The scam arrives as online services continue to tighten security requirements to protect users’ accounts or to crack down on fraudulent activities – making the attack appear all the more authentic.
Like other online financial services providers, PayPal does, under some circumstances, ask users for additional proofs of identity, such as a photo of themselves taken from a mobile device or a photo ID.
The phishing scam appears to exploit this fact to obtain identification materials that researchers believe may be intended to help them launder money.
The scam asks users to submit a photo of themselves holding photo ID and a credit card
Like other phishing scams, this one begins with an authentic-looking email bearing the PayPal logo and address.
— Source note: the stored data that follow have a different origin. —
Within PET-OMat-S (machine-learned potential), MnPtPdCu (space group F-43m) (remark: not the ground state; without LO-TO splitting) is found to have a top optical phonon of 211 cm-1.
rhombohedral Sn5C4O (space group R-3m) was studied in SevenNet-l3i5 (machine-learned potential) (remark: without LO-TO splitting), where its top optical phonon equals 408 cm-1.
orthorhombic Mn2IrCo2AuAl2 (space group Imma) was studied in SevenNet-l3i5 (machine-learned potential) (remark: doubtful: it relaxed to a cell whose proportions differ from the given one's by over 8%; without LO-TO splitting), where its top optical phonon equals 330 cm-1.
tetragonal intermetallic TaPt2Ni (space group I4/mmm) was studied in HSE (remark: without LO-TO splitting), where its top optical phonon equals 206 cm-1.
orthorhombic intermetallic Hf2Zr4CoSn2 (space group Amm2) was studied in GGA-PBEsol (remark: without LO-TO splitting), where its top optical phonon equals 214 cm-1.
Within GGA-PBEsol, WOs2Ga (space group P4/mmm) (remark: without LO-TO splitting) is found to have a top optical phonon of 235 cm-1.
monoclinic intermetallic TiAu6Ag (space group C2/m) was studied in SevenNet-l3i5 (machine-learned potential) (remark: without LO-TO splitting), where its top optical phonon equals 175 cm-1.
trigonal ZrSe2O6 (space group P-3m1) was studied in MACE-MPA-0+D3(BJ) (machine-learned potential) (remark: without LO-TO splitting), where its top optical phonon equals 917 cm-1.
Within HSE, SrCaP4 (space group C2) (remark: without LO-TO splitting) is found to have a top optical phonon of 490 cm-1.
Within GGA-PBEsol, CoNi2In3 (space group P-3m1) (remark: without LO-TO splitting) is found to have a top optical phonon of 194 cm-1.
Within MACE-MPA-0+D3(BJ) (machine-learned potential), tetragonal BaLa2Nb2O9 (barium lanthanum niobium oxide) (space group I4/mmm) (remark: without LO-TO splitting) is found to have a top optical phonon of 803 cm-1.
Within GGA-PBEsol, rhombohedral Mg5BeSSe5 (space group R3) (remark: without LO-TO splitting) is found to have a top optical phonon of 454 cm-1.
Within GGA-PBEsol, monoclinic intermetallic V8CrW (space group C2/m) (remark: without LO-TO splitting) is found to have a top optical phonon of 285 cm-1.
Within PET-OMAD-S (machine-learned potential), tetragonal Cs2AgGeBr5Cl (space group I4mm) (remark: without LO-TO splitting) is found to have a top optical phonon of 192 cm-1.
Within PET-OMAD-S (machine-learned potential), rhombohedral Zr5Sn2C3 (zirconium tin carbide) (space group R-3m) (remark: without LO-TO splitting) is found to have a top optical phonon of 580 cm-1.
Within PET-OMat-S (machine-learned potential), VCo2PdN (space group P4/mmm) (remark: without LO-TO splitting) is found to have a top optical phonon of 538 cm-1.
First-principles data

At the DFT-PBEsol level, orthorhombic Hf₅Se₁₂Sn (F222) shows an incompressibility of 41 GPa.
According to PET-MAD-S 1.6 (machine-learned potential), tetragonal AuBa₂Mg (P4/mmm) has an incompressibility of 24 GPa.
According to PET-OMAD-S (machine-learned potential), tetragonal CuTiZr₂ (P4/mmm) has an incompressibility of 103 GPa.
According to DFT-PBEsol, tetragonal AlGa₂Ti (I4̄m2) has an incompressibility of 114 GPa.
According to DFT-PBEsol, orthorhombic Co₂CuMn₂Zr (Imm2) (remark: not the ground state) has an incompressibility of 188 GPa.
At the DFT-PBEsol level, orthorhombic Al₂N₃Sc (Imm2) shows an incompressibility of 179 GPa.
According to MACE-MPA-0 (machine-learned potential), TaRhCo (P63/mmc) has an incompressibility of 280 GPa.
According to MACE-MPA-0 (machine-learned potential), pseudocubic P₄Si₃ (P4̄3m) has an incompressibility of 73 GPa.
At the DFT-PBEsol level, Ca4LaYSe6 (C2/m) shows an incompressibility of 60 GPa.
At the Stillinger-Weber (force field) level, CdHgSTe (Cm) shows an incompressibility of 52 GPa.
According to PET-MAD-S 1.6 (machine-learned potential), monoclinic ordered In₂Se₂.₅S₀.₅ (Pm) has an incompressibility of 31 GPa.
At the PET-OMAD-S (machine-learned potential) level, rhombohedral BaTiO3 (R3m) (at 4 GPa) shows an incompressibility of 137 GPa. When BaTiO3 (rhombohedral perovskite, R3m) is measured, the bulk modulus is 124 GPa (175 K, high-pressure neutron powder diffraction).
At the PET-OMat-S (machine-learned potential) level, SrCoSi (P4/nmm) shows an incompressibility of 20 GPa.
At the DFT-PBEsol level, orthorhombic Al₃As₅BGa (Imm2) shows an incompressibility of 79 GPa.
At the DFT-PBEsol level, monoclinic ordered Ta₀.₅Nb₀.₅W (C2/m) shows an incompressibility of 257 GPa.
According to PET-OMAD-S (machine-learned potential), monoclinic As₂BaBi (C2/m) has an incompressibility of 29 GPa.
According to DFT-PBEsol, monoclinic AlGa₂V₃Zn₆ (C2/m) has an incompressibility of 136 GPa.
At the PET-OMAD-S (machine-learned potential) level, HfMoTiN3 (P-3m1) shows an incompressibility of 264 GPa.
At the PET-MAD-S 1.6 (machine-learned potential) level, orthorhombic ordered Ta₀.₅Nb₀.₅Sb (Pmm2) shows an incompressibility of 119 GPa.
At the DFT-PBEsol level, Cs2InScS4 (P-3m1) shows an incompressibility of 49 GPa.
At the PET-OMAD-S+D3(BJ) (machine-learned potential) level, monoclinic CdH₆RuSr (Cm) shows an incompressibility of 55 GPa.
At the DFT-HSE06 level, orthorhombic AgIrPt₂ (Pmmm) shows an incompressibility of 229 GPa.
At the DFT-PBEsol level, TaMo3CN3 (P3m1) shows an incompressibility of 259 GPa.
At the DFT-PBEsol level, WZ aluminium arsenide shows an incompressibility of 72 GPa. In experiments on AlAs (zincblende, F-43m), the bulk modulus is 77 GPa.
According to PET-OMat-S (machine-learned potential), monoclinic ordered TiTa₀.₅Nb₀.₅Cu₄ (C2/m) has an incompressibility of 153 GPa.
According to MACE-MPA-0 (machine-learned potential), tetragonal ordered Ta₂Si₀.₂₅Ge₀.₇₅ (P422) has an incompressibility of 243 GPa.
According to PET-OMat-S (machine-learned potential), tetragonal Ca₃STe₂ (I4/mmm) has an incompressibility of 40 GPa.
At the DFT-PBEsol level, tetragonal PdRhSc₂ (P4/mmm) shows an incompressibility of 136 GPa.
At the PET-OMAD-S (machine-learned potential) level, rhombohedral BiRbTe₂ (R3̄m) shows an incompressibility of 24 GPa.
At the DFT-PBEsol level, trigonal AgAuPd₂Sn (P3m1) shows an incompressibility of 128 GPa.
According to DFT-PBEsol, tetragonal BaFSe₂Y (P4/mmm) has an incompressibility of 60 GPa.
At the DFT-r2SCAN level, orthorhombic BaBi₂Pd (Cmcm) shows an incompressibility of 52 GPa.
Calculated properties

CaScCu2Pb2 in P-3m1, no. 164, +1.5% equibiaxial strain in (0001) by r2SCAN meta-GGA (remark: doubtful) -> energy relative to the unstrained cell 3.680 meV/atom
B2PAs in P-4m2, -3.6% uniaxial strain along [100] by r2SCAN meta-GGA -> energy relative to the unstrained cell 20.11 meV/atom, uniaxial stress, positive in tension -14.47 GPa
Pb2MgSSe2 in Imm2, +1.5% uniaxial strain along [100] by DFT-LDA -> energy relative to the unstrained cell 1.238 meV/atom, uniaxial stress, positive in tension 1.114 GPa
InTaO4 in Cmmm, +4.5% biaxial strain in the (001) plane by revTPSS -> energy relative to the unstrained cell 43.79 meV/atom, mean in-plane stress, positive in tension 12.09 GPa
half-Heusler TiPtGe in F-43m, no. 216, +2% [111] uniaxial strain, lateral dimensions fixed by DFT (PBEsol) -> energy relative to the unstrained cell 5.339 meV/atom, uniaxial stress, positive in tension 5.361 GPa
Ga3P2As in P3m1, no. 156, -3% equibiaxial strain in (0001) by MACE-MPA-0+D3(BJ) (machine-learned potential) -> energy relative to the unstrained cell 21.04 meV/atom, mean in-plane stress, positive in tension -5.478 GPa
Na2Bi2O2SSe in P4mm, no. 99, uniaxial strain ε = -1.5% along [001] by r2SCAN+D4 -> energy relative to the unstrained cell 1.028 meV/atom, uniaxial stress, positive in tension -1.148 GPa
Be2Sn2PAs3 in C2, no. 5, +1.5% equibiaxial strain in (001) by PET-OMAD-S (machine-learned potential) -> energy relative to the unstrained cell 3.477 meV/atom, mean in-plane stress, positive in tension 1.733 GPa
Al5BN6 in P31m, no. 157, uniaxial strain ε = +2% along [0001] by DFT (PBEsol) -> energy relative to the unstrained cell 4.133 meV/atom, uniaxial stress, positive in tension 7.127 GPa
Ga8TeSe7 in P3m1, +1.5% uniaxial strain along [11-20], other dimensions held by PET-MAD-S 1.6+D3(BJ) (machine-learned potential) -> energy relative to the unstrained cell 1.618 meV/atom, uniaxial stress, positive in tension 1.349 GPa
TaSnSe2 in P-6m2, -2.25% uniaxial strain along [1-100] by MACE-MPA-0 (machine-learned potential) -> energy relative to the unstrained cell 3.793 meV/atom, uniaxial stress, positive in tension -2.219 GPa
Cu2AlBSe4 in I-4, -3% uniaxial strain along [001] by vdW-DF3-opt1 -> energy relative to the unstrained cell 3.621 meV/atom, uniaxial stress, positive in tension -1.856 GPa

SrZn4S5 (space group #166) / PBEsol / computed direct band gap: 0.385 eV
InSbSTe2, sheet, in the BiSbSTe2 lattice / PBEsol / computed direct band gap: 0.920 eV
LiAgTa2O6 (space group #146), (0001) biaxial strain, ε_∥ = -1.5%, ε_⊥ = 0 / HSE06@PBE / computed direct band gap: 4.140 eV
wurtzite gallium antimonide / GW (G₀W₀@PBE) / computed direct band gap: 0.677 eV [measured: GaSb (P63mc): band gap 0.84 eV (nanostructure, monochromated valence EELS onset)]
willemite-II silicon nitride, -0.75% [111] uniaxial strain / HSE06@PBE / computed direct band gap: 5.672 eV [measured: unstrained Si3N4 (γ, spinel, Fd-3m): band gap 5.05 eV]
GeSi3 (space group #115), +1.2% (100) biaxial strain / GFN1-xTB (tight binding) (remark: doubtful: the gap is so narrow that the bands may be crossed or inverted) / computed direct band gap: 0.366 eV
Ba2BiTaS6 (space group #225) / PBE / computed direct band gap: 1.160 eV
InGaAl2O6 (space group R3) / HSE06@PBE / computed direct band gap: 4.507 eV
Sc2O3 (space group P-3m1) / HSE06 / computed direct band gap: 5.543 eV [measured: Sc2O3 (bixbyite, Ia-3): band gap 6.3 eV]
ScAlN2 (space group P3m1) / GW (G₀W₀@LDA) / computed direct band gap: 4.518 eV
GeSi2O6 (space group C2) / PBE / computed direct band gap: 5.081 eV
ZrPtS4 (space group #10), -1% (100) biaxial strain / PBE+D3(BJ) / computed direct band gap: 0.770 eV
fluorite CdF2 (space group Fm-3m), +0.8% biaxial strain in the (111) plane / HSE06@PBE / computed direct band gap: 5.436 eV [measured: unstrained CdF2 (Fm-3m): smallest direct gap 8.7 eV]
K4ZnP2 (space group #166) / r2SCAN / computed direct band gap: 1.340 eV
gallium phosphide, +2% (110) biaxial strain / PW91 / computed direct band gap: 1.050 eV [measured: unstrained GaP (F-43m): smallest direct gap 2.88 eV (0 K)]
cadmium chloride (space group #166), +3% shear, axes [1-100] and [0001] / r2SCAN+D3(BJ) / computed direct band gap: 4.312 eV [measured: unstrained CdCl2 (R-3m): band gap 6.4 eV (single crystal, near-normal-incidence reflectance)]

DFT results

La4NiTe (space group P21/m)
functional: r2SCAN meta-GGA
theoretical band gap: 0.00 eV

Tl2FeP2O6 (space group C2/m)
functional: r²SCAN+U
theoretical band gap: 3.32 eV

NiSc2GeO6 (space group R3)
functional: HSE06 hybrid DFT
theoretical band gap: 5.37 eV

ThV2O6(SeO3) (space group Pbcm)
functional: HSE06 hybrid DFT
theoretical band gap: 3.63 eV

CaIn2Si2O8 (space group P21/c)
functional: HSE06 hybrid DFT
theoretical band gap: 4.64 eV

Ca6TiO8 (space group Fm-3m)
functional: GW (G0W0@r²SCAN)
theoretical band gap: 6.07 eV

NiTi(PO4)2 (space group R3)
functional: HSE06 hybrid DFT
theoretical band gap: 3.59 eV

Ba2Ca2OSe2F2 (space group I4/mmm)
functional: HSE06 hybrid DFT
theoretical band gap: 4.19 eV

Mg2Ga2Se2S3 (space group P-3m1)
functional: HSE06 hybrid DFT
theoretical band gap: 2.52 eV

BiMnVO5 (space group P-1)
functional: HSE06 hybrid DFT
theoretical band gap: 2.27 eV
measured: band gap 1.8 eV (powder, diffuse reflectance)

AgSbH2F8 (space group P-1)
functional: r²SCAN+rVV10
theoretical band gap: 2.89 eV

KF4 (space group P4/mbm)
functional: HSE06 hybrid DFT
theoretical band gap: 4.03 eV

Na4Ni5O10 (space group P-1)
functional: HSE06 hybrid DFT
theoretical band gap: 2.00 eV

Y2MgSn2 (space group Immm)
functional: HSE06 hybrid DFT
theoretical band gap: 0.00 eV

Cs2RbSnF6 (space group R-3m)
functional: r2SCAN meta-GGA
theoretical band gap: 2.58 eV

TiTaO4 (space group Pc)
functional: HSE06 hybrid DFT
theoretical band gap: 2.27 eV

cubic SrTiO3
functional: GW (G0W0@r²SCAN)
theoretical band gap: 3.58 eV
measured: band gap 3.3 eV (perovskite)

KNbTeO6 (space group Ima2)
functional: HSE06 hybrid DFT
theoretical band gap: 4.15 eV

ThS2 (space group Fm-3m)
functional: HSE06 hybrid DFT
theoretical band gap: 3.34 eV

Sc2S3 (space group Fddd)
functional: GW (G0W0@r²SCAN)
theoretical band gap: 2.50 eV
measured: band gap 2.8 eV

Ca3Bi2O7 (space group Cmc21)
functional: HSE06 hybrid DFT
theoretical band gap: 0.00 eV

MoCrNiRh (space group Pmmm)
functional: r2SCAN meta-GGA
theoretical band gap: 0.00 eV

C6H4HgN4S2 (space group C2/c)
functional: HSE06 hybrid DFT
theoretical band gap: 3.49 eV

ordered KBr0.5Cl0.5 (space group R-3m)
functional: HSE06 hybrid DFT
theoretical band gap: 5.86 eV

Ag3Sn2Ge3P6 (space group I-43m)
functional: HSE06 hybrid DFT
theoretical band gap: 0.50 eV

Cs5AtBr4 (space group Immm)
functional: HSE06 hybrid DFT
theoretical band gap: 4.51 eV

Rh5Zn2GaB2 (space group P4/mbm)
functional: r2SCAN meta-GGA
theoretical band gap: 0.00 eV

RhPd8Cu2 (space group C2/m)
functional: r2SCAN meta-GGA
theoretical band gap: 0.00 eV

Sr8Mg3FeMo4O24 (space group C2/m)
functional: HSE06 hybrid DFT
theoretical band gap: 1.11 eV

WPtCu (space group P4/nmm)
functional: r2SCAN meta-GGA
theoretical band gap: 0.00 eV

Nb2Co3Ni3 (space group Pmmm)
functional: r2SCAN meta-GGA
theoretical band gap: 0.00 eV

Sr2YCu2AlO7 (space group Ima2)
functional: HSE06 hybrid DFT
theoretical band gap: 2.77 eV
DFT results

- trigonal CaCo₂F₆ (No. 162): r2SCAN+U and HSE06 electronic contribution to the dielectric constant 2.19, ε0 − ε∞ 3.96, n 1.48, birefringence 0.044, electronic zero-frequency reflectivity R(0) 0.038, electronic polarisability 8.01 Å³ per formula unit
- monoclinic Ag₂HgSnTe₂S₂ (No. 5): r2SCAN + SOC (remark: The undoped crystal's own electrons and holes change the coefficient by 10 μV/K or more up to 10¹⁸ per cm³ at 300 K, up to 10¹⁹ at 600 K and up to 10²⁰ at 900 K, and the second set's often at heavier doping and lower temperature too. Those values, of which some even have their sign reversed, hang on the gap, and on giving electrons and holes the same relaxation time. r2SCAN usually makes a gap too narrow. HSE06 gives these bands a gap of 0.58 eV) undoped thermopower S at room temperature with relaxation time inversely proportional to the DOS -302 μV/K, undoped thermopower S at 600 K with relaxation time inversely proportional to the DOS -147 μV/K, undoped thermopower S at 900 K with relaxation time inversely proportional to the DOS -98 μV/K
Computed values

Calculations on MgHgTe2 (space group P-4m2) (+1% biaxial strain in the (001) plane) with vdW-DF3-opt1 yield a computed electronic band gap of 0.5 eV.

Calculations on GeSn3O8 (space group Pmmm) (on the lattice of HfSn3O8) with WC yield a computed electronic band gap of 0.0 eV.

Calculations on CdHfN2 (space group R-3m) with MVS yield a computed electronic band gap of 2.5 eV.

Calculations on Al3PSb2 (space group I-4m2, #119) ((001)-plane biaxial strain: -4.5%) with B3PW91 yield a computed electronic band gap of 1.6 eV.

Calculations on LaYO3 (space group P21/m) with B3LYP yield a computed electronic band gap of 4.7 eV.

With MS-PBEl, we obtain for CdZn3Se4 (space group P-4m2, #115) a computed electronic band gap of 1.3 eV. In experiments on CdZn3Se4 (alloy, F-43m), the band gap is 2.46 eV (film, 15 K, photoluminescence).

Calculations on chalcostibite CuSbS2 (space group Pnma, #62) ((001)-plane biaxial strain: -0.8%) with hybrid DFT (HSE06) yield a computed electronic band gap of 1.8 eV. In the lab, CuSbS2 (Pnma) shows an optical gap of 1.5 eV (surface oxidised to antimony oxide, optical measurements).

Calculations on PdNiGe (space group P4/nmm, #129) (+1.5% [110] uniaxial strain, lateral dimensions fixed) with TASK yield a computed electronic band gap of 0.0 eV.

With HSE06+D3(BJ), we obtain for CB4Cl6O (space group R3m, #160) a computed electronic band gap of 5.4 eV.

Calculations on MnBeZn2O4 (space group I-42m) (-1.6% uniaxial strain along [110]) with CAM-B3LYP yield a computed electronic band gap of 5.5 eV.

With hybrid DFT (HSE06), we obtain for Rh2CuGa (space group Fm-3m, #225) (same cell size and shape as Rh2CuSn) a computed electronic band gap of 0.0 eV.

Calculations on InGa3Sb2As2 (space group R3m, #160) with HSEsol yield a computed electronic band gap of 0.0 eV.

Calculations on InAl3P4 (space group Amm2, #38) (pressurized to 3 GPa) with DFT (r2SCAN) yield a computed electronic band gap of 1.6 eV.

Calculations on BAl2InN3P (space group Amm2, #38) with DFT (r2SCAN) yield a computed electronic band gap of 0.5 eV.

With HSE03, we obtain for Ca5Pd (space group P-62m, #189) a computed electronic band gap of 0.0 eV.

With r2SCAN+D3(BJ), we obtain for ZrReSn2S8 (space group C2/m, #12) a computed electronic band gap of 0.0 eV.

With hybrid DFT (HSE06), we obtain for W2IrNi (space group Pmmm, #47) a computed electronic band gap of 0.0 eV.

With hybrid DFT (HSE06), we obtain for CdIn2SiO6 (space group R3) a computed electronic band gap of 3.0 eV.

Calculations on CdIn2SnO6 (space group R-3, #148) with TM yield a computed electronic band gap of 1.0 eV.

Calculations on TaMo3N4 (space group P-3m1, #164) with DFT (PBEsol) yield a computed electronic band gap of 0.0 eV.

Calculations on 2H-WSe2 (under +1.8% shear between [11-20] and [0001]) with mTASK yield a computed electronic band gap of 1.5 eV. When unstrained WSe2 (layer-type, P63/mmc) is measured, the band gap is 1.2 eV.

Calculations on BaAg2Cl8 (space group I422, #97) with N12-SX yield a computed electronic band gap of 1.9 eV.

Calculations on TiAsPO6F2 (space group P3m1, #156) with rVV10 yield a computed electronic band gap of 2.2 eV.

With hybrid DFT (HSE06), we obtain for Ca4PbTe5 (space group I4/mmm, #139) (under +1.8% shear between [100] and [001]) a computed electronic band gap of 1.7 eV.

Simulation summary

* Bi$_{2}$Sb$_{2}$SeTe$_{5}$ (Pm), sheet, 2-layer-thick film: PBE+D3(BJ) mean distance to the nearest neighbour 2.966 Å, height between the outermost atoms 17.54 Å, mean spacing of the layers 10.01 Å
* Ga$_{3}$AlO$_{6}$ (R3), neutral missing gallium atom (VGa) (site 3 of 3), cell size N$_{atoms}$ = 40: DFT-PBEsol net spin moment of the cell 3 μB, largest spin moment on one atom 0.373 μB
* Sc$_{5}$InO$_{9}$ (Cm): DFT-PBE (remark: doubtful: it includes the strain energy of another functional's geometry) energy of mixing from In2O3 and Sc2O3 in the C2/m structure 18.50 meV/atom
* NaS$_{2}$ (I-42d), selenium on the sulfur site (SeS) (4-fold site), 1 out of 16: SevenNet-0 (machine-learned potential) substitution energy 0.05 eV
* CoNiSi$_{2}$ (Pmc2$_{1}$): DFT-PBE density of states within about 0.2 eV of the Fermi level 0.339 states/eV per atom
* In$_{3}$GaSe$_{2}$S$_{2}$ (P3m1), neutral missing indium atom (VIn) (next to 1 In and 3 Se), 32-atom supercell, referenced to the pure elements: DFT (LDA) (remark: doubtful: it includes the strain energy of another functional's geometry) defect formation energy 2.89 eV
* PtPdSi (I-4m2), (100) surface, 12.1 Å film: DFT (r2SCAN) mean distance to the nearest neighbour 2.422 Å, distance between the film's outermost nuclei 10.09 Å, shortest distance between two atoms 2.394 Å
* HfSTe, sheet: hybrid DFT (HSE06) (remark: doubtful) electron affinity 4.49 eV
* TiAl (P-6m2): PET-OMAD-S (machine-learned potential) volume 16.0 Å³ per atom
* MgCdZn$_{6}$O$_{8}$ (Cm), fluorine on the oxygen site (FO) (site 2 of 6), 1 out of 16: DFT-PBEsol substitution energy -0.09 eV
* ZrWSi (Ima2), (010) face, film thickness 9.4 Å: DFT-PBEsol work function 3.48 eV
* PdNiSi$_{2}$ (P2$_{1}$), (100) face, film thickness 13.5 Å: DFT (LDA) work function 5.01 eV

It informs users their account has been suspended and asks them to click on a link to start an identity verification procedure.
The email contains odd grammatical uses and spelling errors, but otherwise appears genuine, researchers said.
The phishing website to which the user is directed also appears unusually authentic, compared to those employed by off-the-shelf phishing kits, according to PhishMe, which discovered the scam.
It’s hosted on a New Zealand domain that bears a message claiming it has been hacked by an individual called “Mr.Dr3awe”, with the phishing site buried in a subdirectory in order to evade anti-phishing scans.
After asking for users’ account information, name, address, credit card details and the like, the site moves on to the unusual step of asking the target to submit a “selfie” – a photo of themselves from a mobile device – holding a photo ID and payment card.
“If the victim is willing to hand over their phone and credit card numbers, could they possibly be willing to provide even more personal information?” wrote PhishMe’s Chase Sims in an advisory.
The photo is needed “presumably to create cryptocurrency accounts to launder money stolen from victims”, he wrote, noting that the phishing pages and their underlying code show an unusual level of professionalism.
The code “has input validations that most do not”, Sims wrote.
Following the photo upload the user is redirectected to the authentic PayPal site, potentially none the wiser that their identity information has been stolen, Sims said.
The data collected is sent to a Yandex email address tied to a Skype account under the name “Nazat Jou” of “Manzac, France”.
PhishMe recommended users to be wary of suspicious emails and not to follow links embedded in them.The company also provides simulation software that can be used to train individuals to spot and report such attacks.